For example, watch the video at http://videojs.com/ in full screen on Chrome and Safari. Last time I checked it looked way better in Safari. That said, Chrome team moves fast and maybe they will have it fixed soon.
If you're interested in progress you can track the issue here: http://code.google.com/p/chromium/issues/detail?id=38969
Firefox's plan: http://www.basschouten.com/blog1.php/2010/01/18/layers-cross...
IE's plan: http://blogs.msdn.com/b/ie/archive/2010/04/09/benefits-of-gp...
Opera hasn't publicly announced hardware-accelerated graphics yet, but they are moving to a new codebase that could support it in theory: http://my.opera.com/core/blog/2009/02/04/vega
Chrome actually seems like the least far along right now, which seems odd given their focus on performance. Some of the work was done for them by Apple in WebKit, but there's still a lot to be done.
IIRC Google Chrome use Google Skia to reader webpage and graphics, which is based on OpenGL.

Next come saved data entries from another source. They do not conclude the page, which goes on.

DFT results

[HSE12s] Te2Se, sheet, two layers, turned 180°, Te over Te: calculated band-gap energy = 0.6 eV
[HSE06] BaSbO3 (C2/m): calculated band-gap energy = 1.5 eV [experiment: BaSbO3 (breathing-distorted cubic perovskite, Fm-3m): smallest direct gap 2.54 eV (powder, 300 K, diffuse reflectance spectroscopy)]
[HSE06] CaHfSb2 (R-3m): calculated band-gap energy = 0.0 eV
[r2SCAN+D3(BJ)] CdBr2, sheet, two layers, turned 180°, Br over Br: calculated band-gap energy = 3.8 eV
[r2SCAN+SOC] SrCdSb2 (P4/nmm): calculated band-gap energy = 0.0 eV
[LDA] SnHgSe2, ultrathin sheet: calculated band-gap energy = 0.3 eV
[HSE06] Ba2ZrTiO6 (P4mm), 2 + 2 superlattice: calculated band-gap energy = 3.2 eV [experiment: Ba2ZrTiO6 (alloy, Pm-3m): band gap 3.3 eV (diffuse reflectance)]
[vdW-DF-cx] ZrScCu2Si2 (P21/m), 1 + 1 superlattice: calculated band-gap energy = 0.0 eV
[SG4] 6R-tantalum(IV) sulfide: calculated band-gap energy = 0.0 eV
[PBEsol] ordered Cd0.5Hg0.5Se (P-4m2), 1 + 1 superlattice: calculated band-gap energy = 0.0 eV
[SOGGA] FeCo2Pt2Pd3 (P4/nmm), 2 + 2 superlattice: calculated band-gap energy = 0.0 eV
[HSE06] Na2SrSeS (P3m1), 1 + 1 superlattice: calculated band-gap energy = 3.6 eV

I assume OpenGL is automatically hw accelerated?
Chrome updates far more frequently than Safari, is it any surprise it's ahead slightly?
I think the process is per-domain, not per-tab.
I choose to use Safari because it's the browser that feels the most Mac-like, has ClickToFlash and 1Password, has great H.264 video performance, has a great interface, continues to support the newest web standards, never crashes, and is already familiar to me. As long as it isn't horrendously slower than other browsers, JS performance just isn't a concern to me--it has little real effect on my day to day browsing compared to everything I just listed.
http://www.apple.com/safari/whats-new.html#performance
I missed the fact that you were actually referencing a claim made by Apple--sorry for jumping to conclusions!
I was referring more to people making their desktop browser choices based on benchmarks which have minimal, if any, effect on their day-to-day browsing. It seems like after every new browser release we get bombarded with "X desktop browser runs the SunSpider test faster than Y!" headlines, as if it's something that actually impacts people's browser choices.